The other night I decided to let her have a Scooby Doo push-up pop for dessert. (Yeah, you can try to sell kids on that whole "fruit makes a wonderful dessert" idea, but I don't know any kid who will buy that old line.) We had two push-up pops left, a red one and an orange one. I held them up. "Do you want red or orange?" She studied them for an interminable amount of time before deciding.


"Okay, red it is." I put the orange push-up back in the freezer which, predictably, led to another meltdown. "NOOOOOOOO! Orange!!!!!" Of course. I mean, what was I thinking?

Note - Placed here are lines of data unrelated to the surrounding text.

Calculated properties

AlN(10-10), with one NH2 on each top Al and one H on each top N, Al atom (in AlCl2; bonded to 2 Cl, and to 2 N of the surface) of the adsorbed product of the step N-H* + AlCl3 → N-AlCl2* + HCl, coverage 1.08 per nm²; HSE06 ΔSCF on r2SCAN+rVV10 geometries (remark: not checked against measurements; the product may have lower forms); ΔBE(Al 2p3/2) vs. gas-phase AlCl₃ (reference Al bonded to 3 Cl) -3.82 eV
non-crystalline Al₂O₃ carrying 7.2 OH per nm² of surface, surface Al atom (bonded to 5 O, and to S of the adsorbate; 2.0 Å below the adsorbate-free surface's top heavy atom) beside intact adsorbed EtSH, coverage 0.90 per nm²; r2SCAN ΔSCF on r2SCAN+rVV10 geometries (remark: its lab check passed, but had no case like this; one small patch, and a learned potential made the glass; the surface is metastable, as it has a lower form); Al 2p3/2 chemical shift referenced to the substrate's own Al 2p3/2 line 0.63 eV; Al 2p3/2 initial-state shift vs. the substrate line 0.64 eV; final-state component of the Al 2p3/2 CLS (referenced to the substrate line) -0.01 eV
clean NiAl(110) surface, surface Al atom (bonded to 6 Ni and 2 Al, and to O of the adsorbate; 0.2 Å above the adsorbate-free surface's top heavy atom) beside intact adsorbed EtOH, coverage 1.08 per nm²; r2SCAN ΔSCF on r2SCAN+rVV10 geometries (remark: its lab check passed, but had no case like this); Al 2p3/2 chemical shift referenced to the substrate's own Al 2p3/2 line 0.44 eV; Al 2p3/2 initial-state shift vs. the substrate line 0.53 eV; final-state component of the Al 2p3/2 CLS (referenced to the substrate line) -0.09 eV
clean RuAl(110) surface, surface Al atom (bonded to 6 Ru and 3 Al, and to N of the adsorbate; 0.1 Å above the adsorbate-free surface's top heavy atom) beside reacted Sn(NMe2)4 (split into C6H18N3Sn (on Al and Ru) and C2H6N (on Al and Ru)), coverage 1.00 per nm²; PBEsol ΔSCF on r2SCAN+rVV10 geometries (remark: its lab check passed, but had no case like this; other products may be lower); Al 2p3/2 chemical shift referenced to the substrate's own Al 2p3/2 line 0.43 eV
non-crystalline SiO₂ carrying 4.1 OH per nm² of surface, Al atom (in C4H10Al; bonded to 2 C, and to O of the surface) of reacted AlEt3 (split into C4H10Al (on O) and C2H5 (on Si)), coverage 0.69 per nm²; PBEsol ΔSCF on r2SCAN+rVV10 geometries (remark: not checked against measurements; one small patch, and a learned potential made the glass; the surface is metastable, as it has a lower form; other products may be lower); aluminum 2p3/2 binding energy minus that of aluminum bonded to 3 carbon atoms in gaseous AlEt3 0.29 eV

This also goes on with beverages. She asks for milk and when you hand it to her you are met with, "I wanted juice!" Half the time I don't even bother to point out to her that she had, in fact, requested what I was attempting to give her. It's an exercise in futility. I feel like I'm working for some ruthless tyrant who at any time might implement with a whole new set of random whims/demands. Isn't it Madonna who requests that all minions must avert their eyes when they pass her in the hallway? Or Jennifer Lopez, who demands white (and only white) flowers in her dressing room? Heck, I'm probably lucky that my daughter allows me to remain in her employ, particularly when you consider my miserable record.

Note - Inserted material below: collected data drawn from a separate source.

Computed values

We ran r2SCAN on spinel cadmium chromium selenide [Fd-3m] and found that its highest spin moment of any atom is 3.167 μB.
We ran PBE+D3(BJ) on a bismuth-for-selenium substitution in In4TeSeS2 [P3m1] (1 in 4) (remark: doubtful) and found that its net μ_spin per cell is 0.314 μB and its highest spin moment of any atom is 0.043 μB.
When a (100)-oriented WNbO4 surface [I-4m2] (8.0 Å film) is calculated with PBE, the density of states within about 0.2 eV of the Fermi energy is 0.255 states/eV per atom.
When a neutral Al-on-Ga antisite (site 1 of 3) in Ga3AlN4 [Pm] (32-atom cell, from the pure elements) is calculated with MACE-MPA-0 (machine-learned potential), the defect formation enthalpy ΔHf is -1.81 eV.
As measured, Cs2O (R-3m) has an electron affinity of 0.6 eV (approximate). When a (11-20)-oriented anti-CdCl2-type caesium oxide surface [R-3m] (10.3 Å film) is calculated with r²SCAN+D4, the CBM depth below vacuum is 1.07 eV.
When a neutral zirconium-on-titanium antisite defect in Pb2ZrTiO6 (PZT 50/50) [Imm2] (40-atom cell, from the pure elements) is calculated with MACE-MPA-0 (machine-learned potential), the defect formation enthalpy ΔHf is -0.52 eV.
We ran PBE on NiCr2Se4 [Fd-3m] (remark: doubtful) and found that its density of states within about 0.4 eV of the Fermi energy is 0.551 states/eV per atom, its spin polarisation near the Fermi level is 56.71 % and its highest spin moment of any atom is 2.780 μB.
When BiPb2Sr2As2Cl3 [Cm] is calculated with PBE (remark: doubtful: the cell and its end members may not have kept one structure), the mixing energy relative to Sr2Pb2As3Cl3 and Sr2Pb2Bi3Cl3 in the Cm structure is -0.461 meV atom⁻¹.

I used to think I was pretty competent until I became a mom. I mean, I graduated college with honors and I do manage to dress myself and drive a car every day. Now I'm just a big, inept moron who does not even know which chair Teddy Bear wants to sit in at breakfast time. ("This one?" "NO!" "This one?" "NOOOOOOO!")

I sometimes feel like I've landed some freakish, unpaid internship which, in theory, will last decades. Every so often I am paid with an "I love you, Mama." No union benefits, no vacations, and no raises. And somehow . . . I'm okay with that.